The reward announcement was made during a news conference on Pennsylvania Avenue in Boyle Heights in front of the girl’s house.
“The time has come for everybody to become involved, not only for Elizabeth and her family but for the whole community,” said Mayor James K. Hahn, who appeared alongside City Councilman Nick Pacheco. “A little girl should be safe in her own home.”
The shooting occurred about 3:40 p.m. Sunday, according to officials in the Los Angeles Police Department’s Hollenbeck Division.
Elizabeth had just taken a shower, family members said. She set a small mirror on a windowsill to apply makeup.
Outside, a man standing next to a car with a driver at the wheel suddenly exchanged gunfire with one or more people at an apartment complex across the street.
Of the dozen or so shots, a single bullet made a neat hole in the windowpane and struck Elizabeth.
She stumbled out of the bedroom with a blood-soaked towel and collapsed in the living room.
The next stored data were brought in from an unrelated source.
| Crystal | Case | Functional | Result |
|---|---|---|---|
| gaseous AlH2I | - | PBE0-D3(BJ) | total dipole moment 1.02 D; highest occupied molecular orbital eigenvalue, ε_HOMO -7.69 eV; calculated ΔE_HOMO-LUMO 5.80 eV; E_ZPE 36.2 kJ mol⁻¹; standard molar entropy at 298 K 273 J/(mol K); harmonic vibrational frequency of the most intense IR band 760 1/cm |
| neutral S atom interacting with a neutral Kr atom in vacuum | positive sign corresponds to δ+ on Kr, lowest electronic state obtained | scalar-relativistic r²SCAN | dipole moment μ at an interatomic distance of 1.1 Å 1.65 D; dipole moment μ at an interatomic distance of 1.2 Å 1.85 D; dipole moment μ at an interatomic distance of 1.3 Å 2.14 D; dipole moment μ at an interatomic distance of 1.4 Å 2.46 D; dipole moment μ at an interatomic distance of 1.5 Å 2.76 D; dipole moment μ at an interatomic distance of 1.6 Å 3.03 D |
| gaseous La(SiMe3)Cl2 | - | PBE0-D3(BJ) | total dipole moment 3.32 D; highest occupied molecular orbital eigenvalue, ε_HOMO -5.83 eV; calculated ΔE_HOMO-LUMO 3.91 eV; E_ZPE 292.8 kJ mol⁻¹; standard molar entropy at 298 K 488 J/(mol K); harmonic vibrational frequency of the most intense IR band 318 1/cm |
| an isolated pair of neutral Y and Tc atoms | lowest electronic state found, positive if the Tc end is positive | scalar-relativistic r²SCAN | dipole moment μ at an interatomic distance of 0.7 Å 0.54 D; dipole moment μ at an interatomic distance of 0.8 Å -0.21 D; dipole moment μ at an interatomic distance of 0.9 Å -0.34 D; dipole moment μ at an interatomic distance of 1 Å 0.25 D; dipole moment μ at an interatomic distance of 1.1 Å 0.47 D; dipole moment μ at an interatomic distance of 1.2 Å 0.28 D |
| gaseous Cu2(C10H21N2)2 (C10H21N2 has SMILES CCC(C)N=C(C)[N-]C(C)CC) | from the crystal with space group C2/c, 2 formula units per primitive cell, an ordered model of a disordered crystal | rev-vdW-DF2 | dipole moment magnitude 0.00 D; average Cu–N bond length 1.878 Å; mean bridged Cu-Cu distance 2.411 Å |
| gaseous WCl4 | - | ωB97X-D3(BJ) | magnitude of the dipole moment 0.00 D |
| gaseous VH(OH)Cl3 | - | ωB97X-D3(BJ) | magnitude of the dipole moment 2.04 D |
| gaseous Li(acac) | acac: acetylacetonato | PBE0-D3(BJ) | total dipole moment 1.26 D; highest occupied molecular orbital eigenvalue, ε_HOMO -6.15 eV; calculated ΔE_HOMO-LUMO 5.49 eV; E_ZPE 298.6 kJ mol⁻¹; standard molar entropy at 298 K 370 J/(mol K); harmonic vibrational frequency of the most intense IR band 1523 1/cm |
| gaseous AlBr3(NHMe2) | name: tribromo(dimethylamine)aluminium | ωB97M-V without VV10//ωB97X-D3(BJ) | permanent electric dipole moment 6.49 D |
| gaseous cyclo[CH(SiH3)CHCHCHCH] | - | PBE0-D3(BJ) | dipole moment (magnitude) 0.35 D; orbital energy of the HOMO, ε_HOMO -6.51 eV; calculated E_LUMO − E_HOMO 5.84 eV; ZPVE 284.3 kJ mol⁻¹; standard molar entropy at 298 K 328 J/(mol K) |
| neutral Ne atom interacting with a neutral Rh atom in vacuum | positive sign corresponds to δ+ on Rh, lowest electronic state obtained | scalar-relativistic r²SCAN | dipole moment μ at an interatomic distance of 1.1 Å -3.14 D; dipole moment μ at an interatomic distance of 1.2 Å -2.50 D; dipole moment μ at an interatomic distance of 1.3 Å -1.89 D; dipole moment μ at an interatomic distance of 1.4 Å -2.03 D; dipole moment μ at an interatomic distance of 1.5 Å -1.58 D; dipole moment μ at an interatomic distance of 1.6 Å -1.08 D |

“I saw her coming out and she was saying, ‘I can’t see, I can’t see,’ ” said Jose Tomas, her 18-year-old brother.
Elizabeth had just finished her first week at Roosevelt High School, where Jose is a senior and sister Margarita, 15, is a sophomore.
“School was her pleasure,” said mother Juana Silva, 39. “She wanted to educate herself, to be someone.”
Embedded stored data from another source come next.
First-principles data

r²SCAN+rVV10, with independent particles run on In3Sb2Te in Immm finished: extinction coefficient κ of the film at a wavelength of 193 nm = 2.03, refractive index n of the film at 193 nm = 1.06
r²SCAN+rVV10, with independent particles run on Li3Mg2Sn3 in Immm finished: extinction coefficient κ of the film at a wavelength of 193 nm = 1.88, refractive index n of the film at 193 nm = 0.42
r²SCAN, with independent particles run on TiVW₂ in Immm finished: extinction coefficient κ of the film at a wavelength of 193 nm = 2.90, refractive index n of the film at 193 nm = 0.93, film thickness required to reach an optical density of 3 at 193 nm = 38 nm
r²SCAN, with independent particles run on Lu₂Ni₁₂As₇ in P6̄ finished: extinction coefficient κ of the film at a wavelength of 193 nm = 1.78, refractive index n of the film at 193 nm = 1.95, film thickness required to reach an optical density of 3 at 193 nm = 59 nm
r²SCAN with the gap of HSE06, with independent particles run on BaSrZnWO₆ in F4̄3m finished: extinction coefficient κ of the film at a wavelength of 193 nm = 1.50, refractive index n of the film at 193 nm = 2.23
r²SCAN with the gap of HSE06, with independent particles run on CsGdCdSe₃ in Cmcm finished: extinction coefficient κ of the film at a wavelength of 193 nm = 1.54, refractive index n of the film at 193 nm = 2.12
r²SCAN+U with the gap of HSE06, with independent particles run on LiFeSi2O6 in C2/c finished: extinction coefficient κ of the film at a wavelength of 193 nm = 0.40, refractive index n of the film at 193 nm = 1.65
r²SCAN+U with the gap of HSE06, with independent particles run on layered LiCrO₂ in R3̄m finished: extinction coefficient κ of the film at a wavelength of 193 nm = 0.29, refractive index n of the film at 193 nm = 2.47
r²SCAN, with independent particles run on CoIn in P6/mmm finished: extinction coefficient κ of the film at a wavelength of 193 nm = 2.10, refractive index n of the film at 193 nm = 1.21, film thickness required to reach an optical density of 3 at 193 nm = 53 nm
r²SCAN with the gap of HSE06, with independent particles run on GaSbO₄ in Cmmm finished: extinction coefficient κ of the film at a wavelength of 193 nm = 0.32, refractive index n of the film at 193 nm = 2.15
r²SCAN with the gap of HSE06, with independent particles run on ordered Ga₁.₅Al₀.₅O₃ in R3̄ finished: extinction coefficient κ of the film at a wavelength of 193 nm = 0.18, refractive index n of the film at 193 nm = 2.18
r²SCAN+rVV10, with independent particles run on MgBi₂ in C2/m finished: extinction coefficient κ of the film at a wavelength of 193 nm = 2.09, refractive index n of the film at 193 nm = 0.66, film thickness required to reach an optical density of 3 at 193 nm = 55 nm
r²SCAN with the gap of HSE06, with independent particles run on Mg₂TiO₂(BO₃) in Pbam finished: extinction coefficient κ of the film at a wavelength of 193 nm = 0.01, refractive index n of the film at 193 nm = 2.07
r²SCAN, with independent particles run on Ti₄O in Pmmm finished: extinction coefficient κ of the film at a wavelength of 193 nm = 1.77, refractive index n of the film at 193 nm = 0.86
r²SCAN+rVV10 with the gap of HSE06, with independent particles run on Bi₂Ge₂S₅ in P3̄m1 finished: extinction coefficient κ of the film at a wavelength of 193 nm = 1.92, refractive index n of the film at 193 nm = 0.82
r²SCAN with the gap of HSE06, with independent particles run on calcite-type FeBO₃ finished: extinction coefficient κ of the film at a wavelength of 193 nm = 0.66, refractive index n of the film at 193 nm = 1.53
r²SCAN+U with the gap of HSE06, with independent particles run on Mg₂VO₃ in P3̄m1 finished: extinction coefficient κ of the film at a wavelength of 193 nm = 0.09, refractive index n of the film at 193 nm = 2.01
r²SCAN, with independent particles run on Ti₂AgC in P6₃/mmc finished: extinction coefficient κ of the film at a wavelength of 193 nm = 2.26, refractive index n of the film at 193 nm = 1.58
r²SCAN, with independent particles run on PrPdGa in Pnma finished: extinction coefficient κ of the film at a wavelength of 193 nm = 1.62, refractive index n of the film at 193 nm = 1.23, film thickness required to reach an optical density of 3 at 193 nm = 69 nm
r²SCAN, with independent particles run on Pr2Ni3Rh in R-3m finished: extinction coefficient κ of the film at a wavelength of 193 nm = 1.99, refractive index n of the film at 193 nm = 0.96, film thickness required to reach an optical density of 3 at 193 nm = 57 nm
r²SCAN+rVV10, with independent particles run on Pd₇InGa₂ in I4/mmm finished: extinction coefficient κ of the film at a wavelength of 193 nm = 1.38, refractive index n of the film at 193 nm = 1.23, film thickness required to reach an optical density of 3 at 193 nm = 80 nm
r²SCAN, with independent particles run on CaCu₄In in F4̄3m finished: extinction coefficient κ of the film at a wavelength of 193 nm = 1.91, refractive index n of the film at 193 nm = 1.09, film thickness required to reach an optical density of 3 at 193 nm = 59 nm
r²SCAN+rVV10, with independent particles run on La3Sb2O in Pnma finished: extinction coefficient κ of the film at a wavelength of 193 nm = 2.06, refractive index n of the film at 193 nm = 1.69
r²SCAN with the gap of HSE06, with independent particles run on ilmenite NiTiO3 in R-3 finished: extinction coefficient κ of the film at a wavelength of 193 nm = 1.00, refractive index n of the film at 193 nm = 2.36, film thickness required to reach an optical density of 3 at 193 nm = 104 nm
r²SCAN, with independent particles run on quadruple perovskite LaCu₃Fe₄O₁₂ finished: extinction coefficient κ of the film at a wavelength of 193 nm = 0.72, refractive index n of the film at 193 nm = 1.63
r²SCAN, with independent particles run on Cu finished: extinction coefficient κ of the film at a wavelength of 193 nm = 1.64, refractive index n of the film at 193 nm = 1.05
r²SCAN, with independent particles run on SrNi₂Ge₂ in I4/mmm finished: extinction coefficient κ of the film at a wavelength of 193 nm = 1.54, refractive index n of the film at 193 nm = 1.57
r²SCAN, with independent particles run on BaPtSn₂ in Cmcm finished: extinction coefficient κ of the film at a wavelength of 193 nm = 2.01, refractive index n of the film at 193 nm = 1.39
r²SCAN, with independent particles run on Fe₃Ni₁₃ in P4/mmm finished: extinction coefficient κ of the film at a wavelength of 193 nm = 1.72, refractive index n of the film at 193 nm = 1.38, film thickness required to reach an optical density of 3 at 193 nm = 64 nm
r²SCAN, with independent particles run on CoAl₆Si₂ in P6̄2m finished: extinction coefficient κ of the film at a wavelength of 193 nm = 2.52, refractive index n of the film at 193 nm = 0.56
r²SCAN, with independent particles run on lithiated spinel LiTiO₂ finished: extinction coefficient κ of the film at a wavelength of 193 nm = 0.52, refractive index n of the film at 193 nm = 2.41, film thickness required to reach an optical density of 3 at 193 nm = 200 nm
r²SCAN, with independent particles run on ScMg₃Rh₄ in R3̄m finished: extinction coefficient κ of the film at a wavelength of 193 nm = 1.78, refractive index n of the film at 193 nm = 1.09, film thickness required to reach an optical density of 3 at 193 nm = 63 nm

The family of eight lives in a three-bedroom house bought a year ago with two decades’ worth of savings.
“We are a family of peace who came to this country to work and get ahead,” said Javier Tomas, 21, the eldest of six children whose family emigrated from Mexico.
Police say the shooting was part of a rash of gang violence in the Hollenbeck area--mirroring similar outbreaks in other parts of the city.
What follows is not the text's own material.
With optB88-vdW//r2SCAN+rVV10, we obtain for the reaction O-H* + GaMe3 → O-GaMe2* + CH4 (GaMe3 = trimethylgallium) at a full inhibitor layer of (dimethylamino)trimethylsilane (bound by SiMe3(NMe2) + H* → SiC3H9* + C2H7N; 2.7 per nm²), less one molecule per cell, on amorphous Al2O3 film surface with an areal OH density of 7.2/nm² (1.11 nm² supercell) (remark: not checked against measurements; one patch of a glass that a learned potential made; the slab has a lower form) an apparent activation energy relative to the separated reactants of -0.93 eV, a reaction barrier from the adsorbed state of 0.40 eV, a transition-state destabilization by the inhibitor (positive if raised), inhibited minus uninhibited surface at their respective best sites of -0.08 eV, a reaction energy from the separated reactants to the adsorbed products of -2.76 eV and a net reaction energy with reactants and products at infinite separation of -2.41 eV. With ωB97M-V//r2SCAN+rVV10, we obtain for the reaction O-H* + HfCpCl3 → O-Hf(C5H5)Cl2* + HCl (HfCpCl3 = trichloro(cyclopentadienyl)hafnium) at a full inhibitor layer of (dimethylamino)trimethylsilane (bound by SiMe3(NMe2) + H* → SiC3H9* + C2H7N; 2.8 per nm²) on amorphous SiO2 with 4.1 OH per nm² (1.45 nm² cell) (remark: not checked against measurements; one patch of a glass that a learned potential made; the slab has a lower form) an apparent activation energy relative to the separated reactants of 1.37 eV, a reaction barrier from the adsorbed state of 2.06 eV, a transition-state destabilization by the inhibitor (positive if raised), inhibited minus uninhibited surface at their respective best sites of 1.72 eV, a reaction energy from the separated reactants to the adsorbed products of 0.85 eV and a net reaction energy with reactants and products at infinite separation of 0.69 eV. With optB88-vdW//r2SCAN+rVV10, we obtain for the reaction AlMe3 → C3H8Al* + H* (by C-H scission; AlMe3 = trimethylaluminium) at a full inhibitor layer of bis(dimethylamino)dimethylsilane (bound by SiMe2(NMe2)2 → SiC4H12N* + C2H6N*; 1.3 per nm²) on bare W(110) (1.48 nm² cell) (remark: not checked against measurements; a higher saddle may lie on the way; from a constrained structure, not a true saddle; the top may be a constrained point on the way into the layer) an apparent activation energy relative to the separated reactants of 0.07 eV and a transition-state destabilization by the inhibitor (positive if raised), inhibited minus uninhibited surface at their respective best sites of 1.29 eV. Calculations on the reaction [C5H7O2]* + Ru(EtCp)2 → EtCp* + [C5H7O2]Ru(EtCp)* (Ru(EtCp)2 = bis(ethylcyclopentadienyl)ruthenium) at a full inhibitor layer of acetylacetone (enol) (bound by Hacac + OH* → C5H7O2* + H2O; 3.3 per nm²) on amorphous HfO2 film surface with an areal OH density of 6.7/nm² (1.19 nm² supercell) with optB88-vdW//r2SCAN+rVV10 (remark: not checked against measurements; from a constrained structure, not a true saddle; one patch of a glass that a learned potential made) yield an apparent activation energy relative to the separated reactants of 3.41 eV. With rev-vdW-DF2//r2SCAN+rVV10, we obtain for the reaction [C5H7O2]* + MoOF4 → F* + [C5H7O2]MoOF3* at a full inhibitor layer of acetylacetone (enol) (bound by Hacac → C5H7O2* + ½ H2; 3.4 per nm²) on TiN (100), bare (1.78 nm² supercell) (remark: not checked against measurements) an apparent activation energy relative to the separated reactants of 0.29 eV and a reaction energy from the separated reactants to the adsorbed products of -0.56 eV. With rev-vdW-DF2//r2SCAN+rVV10, we obtain for the reaction Mo-[C3H7Si]* + MoO2Cl2 → Mo-MoOCl2(O[C3H7Si])* at a full inhibitor layer of trichloro(propyl)silane (bound by Si(nPr)Cl3 → SiC3H7* + 3 Cl*; 2.0 per nm²) on bare Mo(110) (1.54 nm² cell) (remark: not checked against measurements; from a constrained structure, not a true saddle; the top may be a constrained point on the way into the layer) an apparent activation energy relative to the separated reactants of -0.40 eV. Calculations on the reaction [C6H4N3]* + Mo(CO)6 → [C6H4N3]Mo(CO)5* + CO at a full inhibitor layer of benzotriazole (bound by benzotriazole + NH2* → C6H4N3* + NH3; 3.4 per nm²) on NH2/NH-terminated amorphous Si3N4 (4.3 NH2/nm², 4.3 NH/nm²) (1.16 nm² supercell) with rev-vdW-DF2//r2SCAN+rVV10 (remark: not checked against measurements; its edge-sharing tetrahedra may be unusually reactive; one patch of a glass that a learned potential made; other bonds change too; the slab has a lower form) yield an apparent activation energy relative to the separated reactants of 1.31 eV, a reaction barrier from the adsorbed state of 1.81 eV, a reaction energy from the separated reactants to the adsorbed products of 0.79 eV and a net reaction energy with reactants and products at infinite separation of 0.79 eV. With rev-vdW-DF2//r2SCAN+rVV10, we obtain for the reaction TiCl4 → TiCl3* + Cl* at a full inhibitor layer of bis(dimethylamino)dimethylsilane (bound by SiMe2(NMe2)2 → SiC6H17N2* + ½ H2; 1.9 per nm²), less one molecule per cell, on pristine Ru(0001) (1.57 nm² supercell) (remark: not checked against measurements) an apparent activation energy relative to the separated reactants of -2.84 eV, a reaction barrier from the adsorbed state of 0.13 eV, a transition-state destabilization by the inhibitor (positive if raised), inhibited minus uninhibited surface at their respective best sites of -0.07 eV and a reaction energy from the separated reactants to the adsorbed products of -3.09 eV. With r2SCAN on r2SCAN+rVV10 geometries, we obtain for the reaction Si-O + NH3 → Si-NH2 + H-O of one molecule with one Si-O bond in amorphous MgSiO3 (mean over 3 typical bonds) (remark: barely checked against measurements; a learned potential made the glass; probably about 0.2 eV too low, to judge by coupled cluster on molecules; the search is unsure in glasses with a metal; at some sites the attacked bond doesn't fully break) a TS energy (relative to the isolated molecule and bare glass) of 2.86 eV. Calculations on the reaction O-[C6H11]* + MoCl5 → O-MoCl4* + [C6H11]Cl at a full inhibitor layer of 3-hexyne (bound by hexyne + H* → C6H11*; 2.7 per nm²) on amorphous TiO2 film surface with an areal OH density of 4.1/nm² (1.46 nm² supercell) with r2SCAN+rVV10 (remark: not checked against measurements; an unconfirmed saddle; one patch of a glass that a learned potential made) yield an apparent activation energy relative to the separated reactants of 0.30 eV and a reaction barrier from the adsorbed state of 1.29 eV.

So far this year, there have been 11 gang-related homicides in the Hollenbeck Division, officials said.
Among those incidents, on June 30 two people were fatally shot at a party on Prado Street. Last Sunday, before Elizabeth was wounded, one person was killed after two cars exchanged gunfire near 4th and Mott streets.
The news conference was attended by residents and activists who contend that authorities are not doing enough to address crime.
Jorge Sandoval, a 49-year-old resident, said politicians don’t come to the community until tragedies occur.
“They don’t do anything until children die,” he said.
Boyle Heights is riddled with gangs, whose eruptions of violence don’t necessarily follow obvious patterns, police say.
“I wouldn’t characterize it as a gang war,” LAPD Capt. Paul Pesqueira of the Hollenbeck Division said about the rash of shootings.
But he said additional resources--including patrols from the Metro Division and the Central Bureau’s gang detail--have been assigned to the area.
Pesqueira declined to give other details about the shooting that wounded Elizabeth, to avoid compromising the investigation, he said.
“We need people to come forward,” he said. “This is a priority case for us.”